David G Schaeffer, James B. Duke Professor of Mathematics

Office Location:	132B Physics
Office Phone:	(919) 660-2814
Email Address:
Web Page:	http://www.math.duke.edu/~dgs

Teaching (Fall 2012):

• MATH 555.01, ORDINARY DIFF EQUATIONS Synopsis

  Physics 227, TuTh 03:05 PM-04:20 PM

Education:

B.S., Physics, University of Illinois, 1963 Ph.D., Mathematics, MIT, 1968

Specialties:

Applied Math

Research Interests: Applied Mathematics, especially Partial Differential Equations

Granular flow is the major focus of my research, and this is what I describe in the first part of this page. In the second part, I discuss a course I began teaching in 1996 that has expanded my research horizons.

Part I: Granular flow

Besides finding granular-flow problems fascinating, I am interested in them because of their practical importance. Manufacturing industries must handle heaps (literally) of raw materials in granular form, and difficulties in handling them are very expensive. There are also important geophysical applications involving granular flow: e.g., avalanches, earthquakes, beach erosion, etc. (Incidentally, [B97] and [JNB96] in the references contain surveys of experiments in granular flow.)

Ill-posed partial differential equations are one of the mathematical challenges which arise in granular flow. (Although it is more than a decade old, I still have occasion to refer to my original demonstration of this behavior, item [S87] in the references.) Physically, ill-posedness appears at the point when sheared material cracks and then breaks into separate pieces which move independently: in technical terms, when a shear band forms. A model problem exhibiting this behavior was developed in [S92] in the references.

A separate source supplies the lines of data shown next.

| formula | symmetry | case | theory | remark | result |
|---|---|---|---|---|---|
| tungsten titanium vanadium oxide W2TiVO8 | Pmmm | (001) biaxial strain, ε∥ = +3%, ε⊥ = 0 | SCAN | doubtful | calculated E_gap 0.00 eV |
| diindium monoxide | Pn-3m | - | r2SCAN+D4 | - | atomic volume 21.0 Å³ per atom |
| Na4SbVAs4 | I222 | - | PBE | - | lattice constant a 6.584 angstrom; lattice constant b 6.996 angstrom; lattice parameter c 12.02 angstrom; ρ 3.385 g/cc; mean nearest-neighbour (NN) spacing 2.659 angstrom |
| indium gallium phosphide InGa2P3 | P3m1 | at 8 GPa | TASK | - | electron band mass 0.33 m_0 |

PET-OMat-S (machine-learned potential) gives Ca₂PdNiZn [Imm2] (biaxially strained by +1.5% in the (001) plane) an energy relative to the unstrained cell of 2.401 meV/atom and a mean in-plane stress, positive in tension of 1.259 GPa.

PET-MAD-S 1.6 (machine-learned potential) gives ScTiZr6Cu4 [I4mm] a formation energy of -0.12 eV/atom.

rVV10 gives B2Cl3I3 [P-6] a lowest optical phonon at the zone centre (negative if imaginary) of 34.02 cm⁻¹.

MEAM (force field) predicts that PdAl₂ [P-62m] has an elastic Debye temperature of 363.5 K.

hybrid DFT (HSE06) predicts that TaMo₂CN₂ [Cm] (remark: doubtful: it includes the strain energy of another functional's geometry) has a formation energy of -0.58 eV/atom.

rev-vdW-DF2 gives 1T-PdSe₂ [P-3m1] (uniaxially strained by +2% along [0001]) a lowest optical phonon at the zone centre (negative if imaginary) of 123.2 cm⁻¹.

hybrid DFT (HSE06) gives SiGe [P6₃mc] a lowest optical phonon at the zone centre (negative if imaginary) of 54.15 cm⁻¹.

DFT-PBEsol gives Ta₂AsP₃ [P1] a shear modulus (Hill average) of 115.1 GPa, a Young's modulus (Hill average) of 281.1 GPa, a highest zone-centre vibration of the computed cell of 397.6 cm⁻¹, an energy of mixing from TaAs2 and TaP2 in the C2/m structure of 10.22 meV/atom, a Poisson's ratio (Hill average) of 0.221 and a longitudinal speed of sound in a polycrystal of 5.948 km/s.

vdW-DF3-opt2 gives Ba₂Sr₂AsBiO [Imm2] a volume of 32.3 Å³/atom.

DFT (LDA) gives Ca₂AsPS₆ [R3] a hole mass (harmonic mean over directions) of 1.320 m_e, a shear modulus (Hill average) of 16.54 GPa, a Young's modulus (Hill average) of 41.95 GPa, a highest zone-centre vibration of the computed cell of 569.2 cm⁻¹, an energy of mixing from CaPS3 and CaAsS3 in the R-3 structure of 2.881 meV/atom and a Poisson's ratio (Hill average) of 0.268.

DFT-PBEsol predicts that rhombohedral ErOF has a volume of 12.7 Å³/atom.

r2SCAN+rVV10 gives BaNiSn₂Ge [I4mm] a formation energy of -0.52 eV/atom.

DFT-PBEsol predicts that Tl₃In₂Cl₂Br₃ [Cm] (biaxially strained by +2.4% in the (001) plane) has an energy relative to the unstrained cell of 2.647 meV/atom and a mean in-plane stress, positive in tension of 0.528 GPa.

r2SCAN+SOC predicts that Sn₃Cu₂In [P-6m2] (lattice parameters set to Ag₃Cu₂In values) has a density of states within about 0.2 eV of the Fermi level of 0.353 states/eV per atom.

hybrid DFT (HSE06) gives K₂YO₆I [Fm-3m] (biaxially strained by +1% in the (001) plane) a calculated band gap of 4.25 eV.

SOGGA predicts that Nb₂W₂CN₃ [Pmm2] has a density of states within about 0.2 eV of the Fermi level of 0.289 states/eV per atom.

Currently I am struggling to understand what mathematical sense can be made of these ill-posed problems. The equations are ill-posed in a manner analogous to

u_tt = u_xx - u_yy ,

the wave equation with a space-like direction appearing as the time axis. Specifically, there is a wedge of directions with the property that any plane wave exp{i(k₁x+k₂y)} whose wave vector k belongs to this wedge suffers catastrophic amplification. (As with this example, the steady-state equations of granular flow are hyperbolic.) With a linear ill-posed problem such as above, no solution is possible unless the initial data are unrealistically smooth (analytic, to be precise). However, in the nonlinear equations describing granular flow, the wedge of ill-posed directions rotates as the solution varies, and this may control growth. Working with the model problem of [S92] in the references, we have found two tentative conclusions:
(i) Although transients are unpredictable, nevertheless at large times the solution tends to a well defined steady-state. (This is an appealing result for industry since they study only steady-state equations.)
(ii) Under some circumstances the long-term, steady-state solution appears to "ignore" some of the boundary conditions. So far we have been unable to predict this behavior reliably. In applications, it is vital to understand such issues in order to know what boundary conditions should be imposed for the (hyperbolic) steady-state equations of granular flow. I hope that the model problem will shed light on this question.

Below are annotated references to work in various other directions in granular flow. The first five items, like the work described above, relate to a continuum description of granular material; the latter two relate to discrete models for granular materials. Industry uses continuum models because they are simpler. However, a granular medium consists of many individual particles, and the separation between microscales and macroscales is incomparably smaller than in a fluid. Thus, a fundamental investigation of granular flow must include its discrete nature.

(a) In [GM99a,b] of the references, an initial-value problem is solved for the (hyperbolic) steady-state equations for granular flow in a conical hopper, with Cauchy data specified at the top of the hopper. (As hinted above, it is not known whether this is the most physical boundary problem.)

(b) In [GSS99] of the references we developed an approximation for the analogue of Jenike's radial solution in a conical hopper with an inverted conical insert. In the near future we plan to study numerically solutions of the steady-state equations in this geometry.

(c) Describing the unloading that occurs near a shear band leads to an interesting free-boundary problem for the wave equation. This problem is analyzed in [SS93,94] in the references.

(d) The dramatic role of imperfections near the onset of shear banding is demostrated in [SS97] in the references.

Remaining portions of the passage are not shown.